The corporations filed a Motion for Leave to Admit Confession of Judgment.

A review of the compromise agreement shows a gross disparity between the amount offered by the Corporations compared to the judgment award. The judgment award is P3,453,664,710.86 or each employee is slated to receive P577,149.85. On the other hand, the P342,284,800.00 compromise is to be distributed among 5,984 employees which would translate to only P57,200.00 per employee.
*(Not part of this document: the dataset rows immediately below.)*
* orthorhombic Al$_{5}$Ti$_{3}$ (No. 42): GGA-PBEsol formation energy from the elements -0.22 eV atom⁻¹
* triclinic Zn$_{2}$Hg$_{3}$MgS$_{2}$Se$_{4}$ (No. 1): r²SCAN formation energy from the elements -0.66 eV atom⁻¹
* rhombohedral Al$_{3}$WTa$_{2}$ (No. 166): r2SCAN+SOC formation energy from the elements -0.23 eV atom⁻¹
* cubic Zn$_{2}$Sc$_{6}$CO (No. 225): HSE06 formation energy from the elements -1.05 eV atom⁻¹
* trigonal ordered Pb$_{2}$CdSe$_{0.5}$Te$_{2.5}$ (No. 156): r²SCAN formation energy from the elements -0.49 eV atom⁻¹
* monoclinic WTiHfSi$_{6}$ (No. 3): SCAN (remark: doubtful: it includes the strain energy of another functional's geometry) formation energy from the elements -0.40 eV atom⁻¹
* trigonal Mn$_{2}$DyO$_{6}$ (No. 162): r²SCAN formation energy from the elements -2.45 eV atom⁻¹
* orthorhombic AlNi$_{4}$Sc (No. 65): HSE06 formation energy from the elements -0.46 eV atom⁻¹
* La4PAsSb2 (P2/m): optB88-vdW (remark: doubtful: it includes the strain energy of another functional's geometry) formation energy from the elements -1.47 eV atom⁻¹
* ZrGaTl2 (I4/mmm): TM formation energy from the elements -0.13 eV atom⁻¹
* rhombohedral ordered In$_{0.8}$Ga$_{0.2}$As$_{0.4}$P$_{0.6}$ (No. 160): r²SCAN formation energy from the elements -0.37 eV atom⁻¹
* hexagonal GaSe (No. 194): PET-OMat-S (machine-learned potential) (remark: doubtful: it includes the strain energy of another functional's geometry) formation energy from the elements -0.30 eV atom⁻¹; vs measured: GaSe (P-6m2): formation enthalpy -159 kJ/mol, or -0.824 eV/atom (298 K)
* tetragonal SnCd$_{3}$Se$_{4}$ (No. 121): LDA formation energy from the elements -0.39 eV atom⁻¹
* rhombohedral Pb$_{7}$Se$_{4}$Te$_{3}$ (No. 160): r²SCAN formation energy from the elements -0.60 eV atom⁻¹
* cubic AgPdTi$_{2}$ (No. 225): BEEF-vdW formation energy from the elements -0.08 eV atom⁻¹
* CdMg5S5Se (P3m1): LDA formation energy from the elements -1.35 eV atom⁻¹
Simulation summary

Task: estimate the HSE06 result for monoclinic CdAg2SiS2Se2 (C2) (+0.8% biaxial strain in the (001) plane).
Answer: strong optical absorption onset E_onset at 10 μm⁻¹ 3.398 eV, optical reflectivity at a wavelength of 589 nm 19.71 %, refractive index at a wavelength of 589 nm 2.591, extinction coefficient κ (λ = 589 nm) 0.114, refractive index at a wavelength of 193 nm 2.155 and extinction coefficient κ (λ = 193 nm) 1.459

Task: estimate the PBEsol result for orthorhombic Cu2ZnGeS4 (copper zinc germanium sulfide) (Ama2) (-3% biaxial strain in the (001) plane).
Answer: strong optical absorption onset E_onset at 10 μm⁻¹ 1.378 eV, optical reflectivity at a wavelength of 589 nm 29.38 %, refractive index at a wavelength of 589 nm 3.132, extinction coefficient κ (λ = 589 nm) 0.816, refractive index at a wavelength of 193 nm 2.314 and extinction coefficient κ (λ = 193 nm) 2.089
Experimentally, unstrained Cu2ZnGeS4 (I-4) has a refractive index of 2.65 (at 886 nm, variable-angle spectroscopic ellipsometry).

Q: What does LC-ωPBE give for thortveitite-type indium disilicate (at 10 GPa)?
A: The strong optical absorption onset E_onset at 10 μm⁻¹ is 11.73 eV, the optical reflectivity at a wavelength of 589 nm is 4.269 %, the refractive index at a wavelength of 589 nm is 1.521, the extinction coefficient κ (λ = 589 nm) is 0.000, the refractive index at a wavelength of 193 nm is 1.574 and the extinction coefficient κ (λ = 193 nm) is 0.000.

Q: What does TASK give for Mg3Nb2O8 (C2/m) (-3% uniaxial strain along [100])?
A: The strong optical absorption onset E_onset at 10 μm⁻¹ is 5.695 eV, the optical reflectivity at a wavelength of 589 nm is 9.544 %, the refractive index at a wavelength of 589 nm is 1.894, the extinction coefficient κ (λ = 589 nm) is 0.000, the refractive index at a wavelength of 193 nm is 2.714 and the extinction coefficient κ (λ = 193 nm) is 0.961.

Q: What does SCAN give for orthorhombic CaAg2SiS4 (Pmn2_1)?
A: The strong optical absorption onset E_onset at 10 μm⁻¹ is 3.470 eV, the optical reflectivity at a wavelength of 589 nm is 18.59 %, the refractive index at a wavelength of 589 nm is 2.516, the extinction coefficient κ (λ = 589 nm) is 0.000, the refractive index at a wavelength of 193 nm is 2.078 and the extinction coefficient κ (λ = 193 nm) is 1.388.

Q: What does rev-vdW-DF2 give for AlNbF8 (Amm2)?
A: The strong optical absorption onset E_onset at 10 μm⁻¹ is 5.725 eV, the optical reflectivity at a wavelength of 589 nm is 5.548 %, the refractive index at a wavelength of 589 nm is 1.616, the extinction coefficient κ (λ = 589 nm) is 0.000, the refractive index at a wavelength of 193 nm is 2.107 and the extinction coefficient κ (λ = 193 nm) is 1.010.

Q: What does PBEsol give for scheelite-type hafnium germanate (-1.2% biaxial strain in the (110) plane)?
A: The strong optical absorption onset E_onset at 10 μm⁻¹ is 4.681 eV, the optical reflectivity at a wavelength of 589 nm is 14.56 %, the refractive index at a wavelength of 589 nm is 2.234, the extinction coefficient κ (λ = 589 nm) is 0.000, the refractive index at a wavelength of 193 nm is 2.979 and the extinction coefficient κ (λ = 193 nm) is 0.714.

Q: What does r2SCAN give for double perovskite Sr2AlTaO6 (Fm-3m)?
A: The strong optical absorption onset E_onset at 10 μm⁻¹ is 4.910 eV, the optical reflectivity at a wavelength of 589 nm is 12.63 %, the refractive index at a wavelength of 589 nm is 2.103, the extinction coefficient κ (λ = 589 nm) is 0.000, the refractive index at a wavelength of 193 nm is 1.562 and the extinction coefficient κ (λ = 193 nm) is 0.832.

{"compound": "chlorinated m-HfO2(-111), Cl areal density 9.2 × 10¹⁴ cm⁻²", "system": "reaction Hf* + 4 Cl* + 3 Hacac(g) → Hf vacancy + HfCl(acac)3(g) + 3 HCl(g) at a top Hf atom (originally bonded to 4 O and 3 Cl), cell area 1.31 nm²", "method": "rev-vdW-DF2//r2SCAN+rVV10", "remark": "r2SCAN+rVV10 missed its lab check on which materials etch; includes the strain of a crowded layer; may include a rearrangement of the surface", "ΔE_overall per atom removed [eV]": 0.14}
{"compound": "α-AlF3(01-12) at its fivefold site", "system": "reaction Al* + 3 F* + CH4(g) → Al vacancy + AlF2(CH3)(g) + HF(g) at a top Al atom (originally bonded to 5 F), 1.92 nm² cell", "method": "r2SCAN+rVV10", "remark": "this method missed its lab check on which materials etch", "ΔE_overall per atom removed [eV]": 7.46}
{"compound": "fluorinated α-Al2O3(0001), with 10.2 F per nm²", "system": "reaction Al* + 3 F* + 3 HCl(g) → Al vacancy + AlCl3(g) + 3 HF(g) at a top Al atom (originally bonded to 3 F and 3 O), in a rebuilt form of the surface, 1.37 nm² cell", "method": "rev-vdW-DF2//r2SCAN+rVV10", "remark": "r2SCAN+rVV10 missed its lab check on which materials etch; the starting site has a lower form; the surface has many rebuilt forms, and lower ones may exist", "ΔE_overall per atom removed [eV]": 4.75}
{"compound": "bulk solid HfO2", "space_group": "P21/c", "system": "etch reaction HfO2(s) + 4 CF3COOH(g) → Hf(CF3COO)4(g) + 2 H2O(g)", "method": "r2SCAN+rVV10", "ΔE_overall per atom removed [eV]": 0.64}
{"compound": "fluorinated β-Ga2O3(010) with 11.6 F/nm²", "system": "reaction Ga* + 3 F* + HNMe2(g) → Ga vacancy + GaF2(NMe2)(g) + HF(g) at a top Ga atom (originally bonded to 3 F and 2 O), cell area 1.37 nm²", "method": "RPBE//r2SCAN+rVV10", "remark": "r2SCAN+rVV10 missed its lab check on which materials etch; the surface is metastable, as it has a lower form", "ΔE_overall per atom removed [eV]": 2.53}
{"compound": "HfF4(100)", "system": "reaction Hf* + 4 F* + 2 SiI4(g) → Hf vacancy + HfF2I2(g) + 2 SiFI3(g) at a top Hf atom (originally bonded to 6 F), 1.52 nm² cell", "method": "rev-vdW-DF2//r2SCAN+rVV10", "remark": "r2SCAN+rVV10 missed its lab check on which materials etch", "ΔE_overall per atom removed [eV]": 2.42}
{"compound": "bulk solid HfF4", "space_group": "C2/c", "system": "etch reaction HfF4(s) + 3 HBr(g) → HfFBr3(g) + 3 HF(g)", "method": "ωB97M-V//r2SCAN+rVV10", "remark": "only r2SCAN+rVV10 has a lab check's verdict", "ΔE_overall per atom removed [eV]": 3.34}
{"compound": "bulk ScF3", "space_group": "Pm-3m", "system": "etch reaction ScF3(s) + 2 H(Me2amd)(g) → ScF(Me2amd)2(g) + 2 HF(g) (Me2amd = N,N'-dimethylacetamidinate)", "method": "RPBE//r2SCAN+rVV10", "remark": "only r2SCAN+rVV10 has a lab check's verdict", "ΔE_overall per atom removed [eV]": 3.32}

{"compound": "bare Cu(111) against ZrO2(-111) (monoclinic, hydroxylated, 4.5 bridging OH per nm²)", "system": "initial uptake of Hf(NO3)4 with no inhibitor, precursor gas at 10 Pa", "method": "transition-state theory on r2SCAN+rVV10 (no better than guessing on published processes)", "remark": "this method missed its lab check on sticking probabilities; first steps on ideal surfaces, not a film's selectivity; this approach missed its lab check on selectivity; uptake on Cu(111) may be too high; uptake on ZrO2 may be too high", "lg of the substrate-to-substrate uptake rate ratio, Cu(111) divided by ZrO2, T = 150 °C": 0.0, "lg of the substrate-to-substrate uptake rate ratio, Cu(111) divided by ZrO2, T = 250 °C": 0.0, "lg of the substrate-to-substrate uptake rate ratio, Cu(111) divided by ZrO2, T = 350 °C": 0.0}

Computed values

Compound & Symmetry & Functional & Result \\
\hline
Ta2Mn2Ir3Rh & Fmmm, No. 69 & PET-OMat-S (machine-learned potential) & Voigt–Reuss–Hill shear modulus 122.1 GPa; Young's modulus (Voigt–Reuss–Hill average) 306.3 GPa; highest phonon frequency at q = 0 for the cell used in the calculation 248.7 cm^-1; ΔH_mix relative to TaMnIr2 (P4/mmm) and TaMnRh2 (P4/mmm) -4.592 meV per atom; Poisson's ratio νH in the Hill approximation 0.254; longitudinal acoustic velocity (polycrystalline average) 4.775 km/s \\
Ga3Al2P3As2 & R3m & DFT (PBEsol) & lowest zone-center optical phonon frequency (negative if imaginary) 51.47 cm^-1; Tr(κL)/3 at room temperature 29.66 W/m·K; κL (⊥ c, 300 K) 35.07 W/m·K; c-axis component of the lattice thermal conductivity tensor at room temperature 18.84 W/m·K; lattice thermal conductivity (κxx + κyy + κzz)/3 at room temperature with one isotope per element 30.15 W/m·K \\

{"formula": "SrCa3Al3Si5", "sg": "P-6m2", "xc": "r2SCAN", "shear modulus [GPa]": 40, "Young's modulus [GPa]": 98}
Computed values

Experimentally, Cs2SiAs2 (Ibam) has a volume of 35.06 Å³/atom (diffraction). r²SCAN+rVV10 predicts that Cs2SiAs2 in Ibam has a volume of 35.0 Å³/atom. r²SCAN+rVV10 predicts that pyrite-type zinc diselenide has a difference 1/ε∞ − 1/ε0 behind the cooling of 0.0463.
Compound & Symmetry & Theory & Result \\
\hline
CsRbCuAs & P2$_{1}$/m & r2SCAN+rVV10 & electron DOS effective mass 0.41 m₀; effective DOS N$_{c}$ (T = 300 K) 6.5e+18 cm^-3; CB1–CB2 separation 0.57 eV; hole effective mass 1.7 m₀; hole DOS effective mass 1.8 m₀; effective DOS N$_{v}$ (T = 300 K) 5.9e+19 cm^-3 \\
TlHg$_{2}$MnCl$_{8}$ & P-1 & r2SCAN+U+rVV10 & electron DOS effective mass 8.2 m₀; effective DOS N$_{c}$ (T = 300 K) 5.9e+20 cm^-3; energy offset of the next same-spin conduction band 1.49 eV; hole effective mass 8.0 m₀; hole DOS effective mass 8.4 m₀; effective DOS N$_{v}$ (T = 300 K) 6.1e+20 cm^-3 \\
CdPdH2F8 & C2/m & r2SCAN+rVV10 & electron DOS effective mass 8.5 m₀; effective DOS N$_{c}$ (T = 300 K) 6.3e+20 cm^-3; CB1–CB2 separation 0.26 eV; hole effective mass 5.2 m₀; hole DOS effective mass 6.8 m₀; effective DOS N$_{v}$ (T = 300 K) 4.4e+20 cm^-3 \\
RbMgH$_{3}$ & R-3m & DFT-r2SCAN & electron DOS effective mass 0.41 m₀; effective DOS N$_{c}$ (T = 300 K) 6.7e+18 cm^-3; CB1–CB2 separation 1.31 eV; hole effective mass 1.1 m₀; hole DOS effective mass 2.6 m₀; effective DOS N$_{v}$ (T = 300 K) 1.1e+20 cm^-3 \\
HgRuF5 & C2/c & r2SCAN+rVV10 & electron DOS effective mass 1.8 m₀; effective DOS N$_{c}$ (T = 300 K) 5.9e+19 cm^-3; energy offset of the next same-spin conduction band 0.25 eV; hole effective mass 5.4 m₀; hole DOS effective mass 11 m₀; effective DOS N$_{v}$ (T = 300 K) 9.3e+20 cm^-3 \\
CsHgSbTe$_{3}$ & Cmc2$_{1}$ & r2SCAN+rVV10 & electron DOS effective mass 0.73 m₀; effective DOS N$_{c}$ (T = 300 K) 1.6e+19 cm^-3; CB1–CB2 separation 0.73 eV; hole effective mass 0.39 m₀; hole DOS effective mass 0.57 m₀; effective DOS N$_{v}$ (T = 300 K) 1.1e+19 cm^-3 \\
Sr$_{2}$Mg(BO$_{3}$)$_{2}$ & C2/m & DFT-r2SCAN & electron DOS effective mass 0.70 m₀; effective DOS N$_{c}$ (T = 300 K) 1.5e+19 cm^-3; CB1–CB2 separation 0.35 eV; hole effective mass 1.9 m₀; hole DOS effective mass 3.8 m₀; effective DOS N$_{v}$ (T = 300 K) 1.8e+20 cm^-3 \\
NaCeF$_{4}$ & I4$_{1}$/amd & r2SCAN+U & electron DOS effective mass 22 m₀; effective DOS N$_{c}$ (T = 300 K) 2.5e+21 cm^-3; energy offset of the next same-spin conduction band 0.00 eV; absolute energy difference between the majority- and minority-spin conduction band edges 0.85 eV; hole DOS effective mass 31 m₀; effective DOS N$_{v}$ (T = 300 K) 4.2e+21 cm^-3 \\
Tl$_{3}$Nd$_{2}$NpS$_{6}$ & C2/m & r2SCAN+rVV10 & electron DOS effective mass 3.2 m₀; effective DOS N$_{c}$ (T = 300 K) 1.4e+20 cm^-3; energy offset of the next same-spin conduction band 0.03 eV; hole effective mass 6.5 m₀; hole DOS effective mass 5.6 m₀; effective DOS N$_{v}$ (T = 300 K) 3.3e+20 cm^-3 \\
Ba$_{2}$Mg$_{12}$Ge$_{7}$ & P-3 & DFT-r2SCAN & electron DOS effective mass 1.7 m₀; effective DOS N$_{c}$ (T = 300 K) 5.3e+19 cm^-3; CB1–CB2 separation 0.21 eV; hole effective mass 0.45 m₀; hole DOS effective mass 0.56 m₀; effective DOS N$_{v}$ (T = 300 K) 1.1e+19 cm^-3 \\
CsTlFeBr$_{4}$ & P2$_{1}$/m & r2SCAN+U+rVV10 & electron DOS effective mass 16 m₀; effective DOS N$_{c}$ (T = 300 K) 1.6e+21 cm^-3; energy offset of the next same-spin conduction band 0.00 eV; hole effective mass 37 m₀; hole DOS effective mass 12 m₀; effective DOS N$_{v}$ (T = 300 K) 1e+21 cm^-3 \\
Y2Ag3ScTe6 & C2/m & r2SCAN+rVV10 & electron DOS effective mass 1.3 m₀; effective DOS N$_{c}$ (T = 300 K) 3.8e+19 cm^-3; CB1–CB2 separation 0.25 eV; hole effective mass 0.30 m₀; hole DOS effective mass 0.45 m₀; effective DOS N$_{v}$ (T = 300 K) 7.5e+18 cm^-3 \\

First-principles data

crystal & symmetry & functional & result \\
\hline
monoclinic Hg₂ZnAu₂Y₂ & Cm & r2SCAN & average distance from Zn to its 5 nearest neighbors 2.690 Å; average distance from Hg to its 5 nearest neighbors 2.894 Å \\
MgY2ZnCd3 & Cm & r2SCAN & average distance from Zn to its 5 nearest neighbors 2.731 Å; average distance from Cd to its 5 nearest neighbors 2.888 Å \\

Calculated properties

PtV4 (C2/m) was studied in HSE06, where its calculated band gap equals 0.00 eV.
CaMg5P4 (P-3m1) was studied in DD-PBE0, where its calculated band gap equals 2.00 eV.
c-hafnium dioxide was studied in HSE06, where its calculated band gap equals 5.41 eV. In the lab, HfO2 (phase not stated) shows a band gap of 5.55 eV.
AlC2Ta3 (P6_3/mmc) (+1.5% uniaxial strain along [1-100]) was studied in WC, where its calculated band gap equals 0.00 eV.
As2BiGa4P (I-4) (-0.8% biaxial strain in the (110) plane) was studied in r²SCAN, where its calculated band gap equals 0.39 eV.
Within vdW-DF3-opt2, AlAs3In2 (Imm2) (remark: doubtful: the gap is so narrow that the bands may be crossed or inverted) is found to have a calculated band gap of 0.08 eV.
SrMn2H6 (P6/mmm) was studied in HSE06, where its calculated band gap equals 0.00 eV.
Within HSE06, half-Heusler YNiBi (F-43m) (at 2 GPa) (remark: doubtful: the run may have ended in a false, metastable or unconverged electronic or spin state) is found to have a calculated band gap of 0.36 eV.
Within HSE06, Al2AsInP2 (I-4m2) is found to have a calculated band gap of 2.20 eV.
Within GGA-PBEsol, N5Nb2TiV2 (P3m1) is found to have a calculated band gap of 0.00 eV.
Within r2SCANh, titanium diselenide (P2_1/c) (remark: doubtful) is found to have a calculated band gap of 0.55 eV. Measurements on TiSe2 (P-3m1) find a band gap of 0.07 eV.
BrCs2Hg (Cmcm) was studied in BEEF-vdW, where its calculated band gap equals 0.00 eV.
AlInSb2 (P3m1) (-2.25% biaxial strain in the (0001) plane) was studied in GW (G0W0@PBEsol), where its calculated band gap equals 0.94 eV.
Ti3Zn2Ga (P-3m1) (on the lattice of Sc3Zn2Ga) was studied in HSE06, where its calculated band gap equals 0.00 eV.
MgSe4V2 (C2/m) was studied in GGA-PBEsol, where its calculated band gap equals 0.00 eV.
NbPdSi (I4mm) was studied in HSE06, where its calculated band gap equals 0.00 eV.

Computed values

formula & case & functional & remark & result \\
\hline
clean (100) surface of MnO & reaction Mn* + Hacac(g) → Mn(acac)* + H* (on O) at a top Mn atom (originally bonded to 5 O), 1.35 nm² cell & ωB97M-V//r2SCAN+rVV10 & not checked against measurements & reaction energy for uptake of the ligand -1.40 eV \\
the gas-phase dissociative electron attachment e⁻ + ZrCl2Br → ZrCl2⁻ + Br & - & ωB97M-V//ωB97X-D3(BJ) & not checked against measurements & thermochemical reaction threshold ΔE(0 K) 2.96 eV \\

First-principles data

compound	space group	theory	remark	energy of mixing ΔE_mix (reference states: Sb₄Se₃Te₃ and Sb₄Se₃S₃, both in space group P2/m) [meV/atom]
Sb₄Se₃Te₂S	Pm	LDA (VWN)	doubtful: it includes the strain energy of another functional's geometry	16.71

{"formula": "AlIn3P4", "sg": "P-43m", "case": "-1% uniaxial strain along [111]", "xc": "GGA-PBEsol", "calculated smallest direct gap [eV]": 1.171, "experimental value": "AlIn3P4 (alloy, P63mc): band gap 2.05 eV (nanostructure, 300 K, cathodoluminescence)"}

Calculated properties

crystal & space group & method & magnetic moment [μB/atom] \\
\hline
CuRuO4 & Pnc2 & r2SCAN+U & 0.0 \\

From this amount, P8,580.00 as attorney’s fees will be deducted, leaving each employee with a measly P48,620.00. In fact, the compromised amount roughly comprises only 10% of the judgment award.

Get a copy of the re-numbered Labor Code 2017

Article 227 of the Labor Code of the Philippines authorizes compromise agreements voluntarily agreed upon by the parties, in conformity with the basic policy of the State “to promote and emphasize the primacy of free collective bargaining and negotiations, including voluntary arbitration, mediation and conciliation, as modes of settling labor or industrial disputes.

In Arellano vs. Powertech Corporation, the SC voided the P150,000.00 compromise for the P2.5 Million judgment on appeal to the NLRC. The Court noted that the compromise is a mere 6% of the contingent sum that may be received by petitioners and the minuscule amount is certainly questionable because it does not represent a true and fair amount which a reasonable agent may bargain for his principal. In Mindoro Lumber and Hardware vs. Bacay, the SC found that the private respondents’ individual claims, ranging from P6,744.20 to P242,626.90, are grossly disproportionate to what each of them actually received under the Sama-samang Salaysay sa Pag-uurong ng Sakdal. The amount of the settlement is indubitably unconscionable; hence, ineffective to bar the workers from claiming the full measure of their legal rights.

In fine, the SC held that it will not hesitate to strike down a compromise agreement which is unconscionable and against public policy.